Her first poetry collection, with the characteristic post-war title Rodløs, appeared in 1946. In 1947 she married the writer Erik Knudsen, and the same year she participated in the Nordic-Soviet writers’ conference in Helsinki. Like Sonja Hauberg, she contracted typhoid, but survived.
Her multifaceted oeuvre is characterised by her eminent linguistic and critical talent. Both in the verse and imagery of her earlier poetry collection and in her more experimental collections such as Epistler, 1966, the reader notices a surplus linguistic energy. With publications such as her essay collections Digternes damer, 1964, and Mands- og moderhjerte, 1969, she started a revolt against literary gender roles and the idealisation of motherhood, which the modern women’s movement continued.

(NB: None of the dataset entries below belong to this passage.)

A fitted model's guesses for known or invented materials (not simulated directly).

Task: estimate the ML-hybrid DFT (HSE06) result for a potassium metasilicate(010) slab in P2_1/c (from the bulk band edges).
Answer: ionisation energy 4.74 eV

Q: What does ML-r2SCAN+U give for Fe6O11F in P1?
A: The hole effective mass mh* is 2.65 m₀.

Q: What does ML-r2SCAN+rVV10 give for Cu(001) on SrMoO4(001) (scheelite structure) (remark: this method failed a lab check)?
A: The separation work is 0.70 J/m².

Q: What does ML-hybrid DFT (HSE06) give for VNa3Se4 in Pna2_1?
A: The predicted band gap Eg is 1.92 eV.

Q: What does ML-DFT (r2SCAN) give for amorphous La2O3-doped Al2O3 (23 mol% La2O3) (remark: a learned potential made the glass)?
A: The predicted Eg including tail states is 4.13 eV.

Task: estimate the ML-DFT (r2SCAN) result for a-Y2O3-Al2O3-SiO2 (molar ratio 47.2:41.5:11.3) (remark: a learned potential made the glass).
Answer: ΔE_form -3.44 eV/atom

Task: estimate the ML-DFT (r2SCAN) result for ZrAu2Zn6 in C2/m.
Answer: predicted band gap Eg 0.00 eV

Q: What does ML-r2SCAN with HSE06 band edges give for the LaGe/Ge(111) interface (remark: this method failed a lab check)?
A: The ΦBn is 0.50 eV.

Task: estimate the ML-DFT (r2SCAN) result for a neutral N vacancy in Ti5N6 in C2/m (N-rich limit).
Answer: energy of formation 2.63 eV

Q: What does ML-DFT (r2SCAN) give for the (010) surface of LiHg2AlS4 in Pc?
A: The ionisation energy is 6.32 eV.

Q: What does ML-DFT (r2SCAN) give for NiMg11Sr in C2/m?
A: The formation energy from the elements is -0.01 eV/atom.

Task: estimate the ML-r2SCAN+rVV10 result for a Sn2UNa2Se5(001) slab in P-1 (from the bulk band edges).
Answer: ionisation energy 4.24 eV

Task: estimate the ML model of a dielectric-dependent hybrid + SOC result for the KTa0.5Nb0.5O3/AgNbO3 interface on a (001) BaTiO3 substrate (remark: this method failed a lab check).
Answer: barrier height for electrons going from the first layer to the second layer -0.27 eV

Q: What does ML-r2SCAN+rVV10 with HSE06 band edges give for P21/c Ba2TiO4(10-1) on P21/m Zn3Mo2O9(001)?
A: The barrier height for holes going from the film to the substrate is 0.18 eV.

Q: What does ML-r2SCAN+rVV10 with HSE06 band edges give for Hf(0001) deposited on Sn-ended SrSnO3(010)?
A: The ΦBn is 0.08 eV.

Q: What does ML-r2SCAN+rVV10 with HSE06 band edges give for Mg replacing Ga in Al2GaSb3 in Cc (at the chemical potential limit most favorable to the defect) (remark: further charges may be stable)?
A: The formation energy (EF = Eg/2) is 0.16 eV.

Q: What does ML-DFT (r2SCAN) give for a stack with a mixed oxide of molybdenum (75%) and lithium (25%) between amorphous SiO2 and amorphous HfO2 (remark: a learned potential made the glass; this method failed a lab check; the HfO2 is largely crystalline)?
A: The ΔVth is -0.570 V.

Q: What does ML-DFT (r2SCAN) give for crystalline Ni3Pt deposited on a-Al2O3 (remark: a learned potential made the glass; this method failed a lab check)?
A: The EWF is 5.00 eV.

Q: What does ML-hybrid DFT (HSE06) give for Sr3Se4I2 in C2/c?
A: The predicted band gap Eg is 2.57 eV.

Task: estimate the ML-hybrid DFT (HSE06) result for TlCaCrF6 in I41/a.
Answer: predicted band gap Eg 5.21 eV

Q: What does ML-DFT (r2SCAN) give for Tc and N on each other's sites in Re2Tc2N in Pbcm (charge: 0)?
A: The formation energy of a close antisite pair is 4.17 eV.

Q: What does ML-hybrid DFT (HSE06) give for FeScSbTe2 in C2?
A: The predicted band gap Eg is 0.67 eV.

Q: What does ML-DFT (r2SCAN) give for Fe68Si13B10P9 metallic glass (remark: a learned potential made the glass)?
A: The dens. is 6.79 g/cm3.

Q: What does ML-DFT-PBEsol give for Li5Mg2Ni2H2Pt in I4/mmm?
A: The electrical resistivity at 300 K is 8.8 μΩ-cm.

Task: estimate the ML-r2SCAN+rVV10 result for a Bi4Sb6Se18(001) slab in P-1 (from the bulk band edges).
Answer: ionisation energy 5.47 eV

Q: What does ML-r2SCAN+rVV10 give for Ti4Rb3TeSe10 in P2/m?
A: The G-modulus is 14.0 GPa.

Task: estimate the ML-r2SCAN+rVV10 with HSE06 band edges result for P-3m1 Mg3Sb2(10-11) on P21/c Pb2O3(10-1).
Answer: barrier height for holes going from the film to the substrate 1.72 eV

Q: What does ML-DFT (r2SCAN) give for Ti3SiC2 on Si(111), with segregated Se?
A: The interface energy per unit area is 0.19 J/m².

Task: estimate the ML-r2SCAN+rVV10 result for the (001) surface of Mg3Si6As8 in Pmmn.
Answer: ionisation energy 4.90 eV

Task: estimate the ML-DFT (r2SCAN) result for a Cr2SnTe4(111) slab in Fd-3m.
Answer: work function φ 4.44 eV

Task: estimate the ML-DFT (r2SCAN) result for an erbium aluminate(10-14) slab in R-3c (from the bulk band edges) (remark: 4f levels left out).
Answer: ionisation energy 7.36 eV

Q: What does ML-r2SCAN with hybrid band edges give for the a-Ta0.7Si0.3O2.35/Si3Ge interface (remark: a learned potential made the glass; this method failed a lab check)?
A: The barrier height for electrons going from the semiconductor to the insulator is 0.97 eV.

In the 1970s, she created her own opinion genre. She used it in her documentary book Den nødvendige nedtur, 1977, in which she portrays the first author of emancipation, Mathilde Fibiger, and the controversy surrounding her book Clara Raphael. An important later publication is her essay Søsterparten. Et essay med variationer, 1987, which deals with aspects of gender philosophy and the gender role debate from John Stuart Mill up to the modern women’s movement. The hallmark of all of her works is a characteristic combination of linguistic and critical energy and unfailing commitment.